Victor Brauner (1903-1966)
Brauner joined the Paris Surrealists in 1933, contributing to several group exhibits and publications. His paintings of the period, including The Door II (1932), At Dusk (1938) and Fascination (1939), address preoccupations from the artist's dreams and subconscious.Wolf Table (1939), a Surrealist object, was made from a wooden bench, with the head, tail and testicles of a fox. During the 1940s, Brauner experimented with works that incorporated natural fibers and melted wax on wood: The Ideal Man (1943) and The Night (1946). His later paintings reveal an interest in mythology, as well as influences from American Indian and Mayan cultures. Some examples are Deep Sources (1946), Over There (1949) and Memory of Reflexes (1954).
Paul Delvaux (1897-1994)
Influenced by de Chirico's Metaphysical paintings, as well as Flemish Expressionist art, Delvaux's canvases capture a dream world of reclining female nudes, sleepwalking men, and exotic Romanesque landscapes. Often juxtaposing daytime with night-time, interior rooms with exterior landscapes, or modern characters in classical settings, the artist created a unique surrealist blend of Freudian symbolism and child-like fantasies.

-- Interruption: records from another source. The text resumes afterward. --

Neural-network predictions for materials that may not exist.

Q: What does ML-HSE06 + SOC give for the AlAs/In0.375Al0.625As0.75Sb0.25 heterojunction, coherently strained to (001)-oriented ZnSe (remark: this method failed a lab check)?
A: The ΔE_v (AlAs relative to In0.375Al0.625As0.75Sb0.25) is -0.84 eV.

Task: estimate the ML-HSE06 + SOC result for InAs0.5P0.5/InAs0.875P0.125 on AlP0.25Sb0.75(001) (remark: this method failed a lab check).
Answer: ΔE_v (InAs0.5P0.5 relative to InAs0.875P0.125) -0.19 eV

Task: estimate the ML-HSE06 + SOC result for the Si0.59375Ge0.375Sn0.03125/Hg0.1875Zn0.8125S0.75Te0.25 heterojunction, coherently strained to (001)-oriented Si0.5Ge0.5 (remark: this method failed a lab check).
Answer: ΔE_v (Si0.59375Ge0.375Sn0.03125 relative to Hg0.1875Zn0.8125S0.75Te0.25) 0.64 eV

Q: What does ML-HSE06 + SOC give for the ZnTe0.5S0.5/In0.0625Al0.8125Ga0.125As0.1875P0.8125 heterojunction, coherently strained to (110)-oriented Ge (remark: this method failed a lab check)?
A: The ΔE_v (ZnS0.5Te0.5 relative to In0.0625Al0.8125Ga0.125As0.1875P0.8125) is 0.20 eV.

Task: estimate the ML-HSE06 + SOC result for the Al0.6875In0.3125As/GaSb heterojunction, coherently strained to (110)-oriented InP (remark: this method failed a lab check).
Answer: ΔE_v (In0.3125Al0.6875As relative to GaSb) -1.20 eV

Task: estimate the ML-HSE06 + SOC result for Hg0.6875Cd0.3125S0.8125Se0.1875/In0.8125Ga0.1875As0.5625P0.4375 on InP(110) (remark: this method failed a lab check).
Answer: ΔE_v (Hg0.6875Cd0.3125S0.8125Se0.1875 relative to In0.8125Ga0.1875As0.5625P0.4375) -0.43 eV

Task: estimate the ML-HSE06 + SOC result for the Zn0.4375Cd0.125Mg0.4375S0.6875Te0.3125/GaSb0.6875As0.3125 heterojunction, coherently strained to (001)-oriented InP (remark: this method failed a lab check).
Answer: ΔE_v (Zn0.4375Cd0.125Mg0.4375S0.6875Te0.3125 relative to GaAs0.3125Sb0.6875) -1.41 eV

Task: estimate the ML-HSE06 + SOC result for the AlSb0.125P0.875/GaP0.1875As0.8125 heterojunction, coherently strained to (001)-oriented GaAs (remark: this method failed a lab check).
Answer: ΔE_v (AlP0.875Sb0.125 relative to GaAs0.8125P0.1875) -0.49 eV

Task: estimate the ML-HSE06 + SOC result for Zn0.25Cd0.75S0.5Se0.5/In0.5625Al0.4375As on InP(001) (remark: this method failed a lab check).
Answer: ΔE_v (Zn0.25Cd0.75S0.5Se0.5 relative to In0.5625Al0.4375As) -0.87 eV

Q: What does ML-HSE06 + SOC give for In0.8125Al0.1875As/In0.375Al0.625As on GaAs0.375Sb0.625(001) (remark: this method failed a lab check)?
A: The ΔE_v (In0.8125Al0.1875As relative to In0.375Al0.625As) is 0.19 eV.

Task: estimate the ML-HSE06 + SOC result for the Ge0.34375Si0.65625/Ge0.9375Si0.0625 heterojunction, coherently strained to (001)-oriented Si (remark: this method failed a lab check).
Answer: ΔE_v (Si0.65625Ge0.34375 relative to Si0.0625Ge0.9375) -0.63 eV

Task: estimate the ML-HSE06 + SOC result for the Ge0.875Si0.125/Al0.875In0.125As heterojunction, coherently strained to (001)-oriented Si0.625Ge0.375 (remark: this method failed a lab check).
Answer: ΔE_v (Si0.125Ge0.875 relative to In0.125Al0.875As) 0.94 eV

Though remaining independent of any one artistic movement, Delvaux exhibited alongside fellow Belgian René Magritte, and took part in the second international Surrealist exhibition at the Galerie des Beaux-Arts in Paris in 1938. Among his many memorable paintings are Sleeping City (1938), The Phases of the Moon (three versions; 1939, 1941 & 1942), Anxious City(1941), Congress (1941) and Solitude (1955).